Lean and Motivation
I read The Lean Startup by Eric Ries. It was pretty good.
I thought his points on minimizing the time spent between learning something about your business is very apt. In manufacturing, you want to minimize rework of goods, or downtime of your line. In information work, you want to minimize wasted effort, or situations where customers won’t be wanting to give you money. It’s all the same, really. And it makes sense. Build the minimum viable product (MVP) to see if you’re on the right track, spending as little time as you can doing the building so that you can learn if you’re doing it right. If not, change things and try again.
But one thing not really talked about is motivation of workers.
At big companies, or at small ones acting like big companies, projects take a long time to go from a concept to a product. Sometimes years. And during this time, the workers on the project have varying motivation. At the beginning, everyone’s excited! Something new! But if there’s setbacks, or rumors, or concerns about the business, that excitement wanes. As workers can’t see the impact of the work they are doing (no customers, yet, since the product’s not done, yet), it’s hard to get re-excited about the great work they’ve been doing.

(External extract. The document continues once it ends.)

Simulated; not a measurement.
{"formula": "C5H4INO", "space_group": "Pna2_1", "property": "Bader charges", "method": {"name": "r²SCAN+rVV10, with Bader's analysis of the density", "program": "our DFT code", "known_error": "In our tests on over 100 crystals, our DFT code's and VASP's mean charges of an element differed by 0.01 e in the median, and by about 0.3 e at most, in perchlorates, where our DFT code's match a calculation with all the electrons."}, "notes": ["Sites are numbered by element in the order of the structure's list, and are given only where an element's atoms differ by 0.05 e or more.", "A Bader charge is not an oxidation state: in a salt it's usually smaller, and in an alloy it also counts how the atoms share the space.", "Our own script averages the atoms' charges, and gives any maximum of the density on a bond between two like atoms of a non-metal or metalloid to those atoms.", "The values leave out spin–orbit coupling.", "The remaining notes are on the crystal's structure and ground state.", "In a crystal of molecules, the gap in r²SCAN+rVV10 was typically 35 to 45% narrower than by G₀W₀ in our tests."], "structure": {"cell": {"a": 11.414, "b": 12.785, "c": 4.217}, "sites": [["C", "4a", 0.0586, 0.1102, 0], ["C", "4a", 0.1097, 0.2589, 0.2716], ["C", "4a", 0.1747, 0.09, 0.9254], ["C", "4a", 0.2298, 0.2462, 0.2097], ["C", "4a", 0.2393, 0.6584, 0.5304], ["H", "4a", -0.0126, 0.0602, 0.9218], ["H", "4a", 0.1102, 0.8012, 0.7585], ["H", "4a", 0.1479, 0.6453, 0.4731], ["H", "4a", 0.1981, 0.0212, 0.789], ["O", "4a", 0.195, 0.8161, 0.8213], ["N", "4a", 0.0279, 0.1941, 0.1717], ["I", "4a", 0.0561, 0.3923, 0.5265]], "relaxed_in": "r²SCAN+rVV10", "starting_structure": "a measured one from the Crystallography Open Database"}, "values": {"mean_charges_e": {"C": 0.31, "H": 0.22, "O": -1.24, "N": -1.35, "I": 0.13}, "charges_of_unlike_sites_e": {"C1": 0.51, "C2": 0.42, "C3": -0.01, "C4": 0.68, "C5": -0.02, "H1": 0.07, "H2": 0.63, "H3": 0.08, "H4": 0.1}, "mean_basin_volumes_Å3": {"C": 10.4, "H": 5.5, "O": 18.0, "N": 14.7, "I": 42.1}}, "ground_state": {"method": "r²SCAN+rVV10", "program": "our DFT code", "energy_above_hull_meV_per_atom": 312, "magnetic_order": "none"}, "notes_on_the_results": {"notes": ["The basins leave out 3% of the cell, where the density is under 0.001 electrons per bohr³."]}, "run_times": {"this_property": ["Our DFT code, r²SCAN+rVV10 single point with Bader charges (48 atoms, 84 k-points): 31 s on 16 vCPUs (AMD EPYC)."]}}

And I think this is a travesty. Workers who aren’t excited don’t work as hard. Workers who don’t work as hard don’t produce as good of results. But with lean, those workers get to see the results of their work sooner. And with lean, when a learning opportunity comes along and the product has to change, they can all get excited again, the business is moving in the right direction, towards the product that customers want.
When you slog away at something for a year, never seeing if what you’re making is what the (or any) customer wants, you get demotivated. Lean can help! Improve your worker motivation by adopting lean practices, by learning more often what the customers really want to have. Do it by iterating, fast, and in very small steps. Put out a product that has just 1 feature, see if customers would pay for it. If not, go back to finding what 1 feature they will pay for, and iterate on that. Quickly. The workers will be more engaged, they’ll see the impact of the work they’re doing on the customer, and you’ll get better product, faster.
Now, that’s the best of both worlds.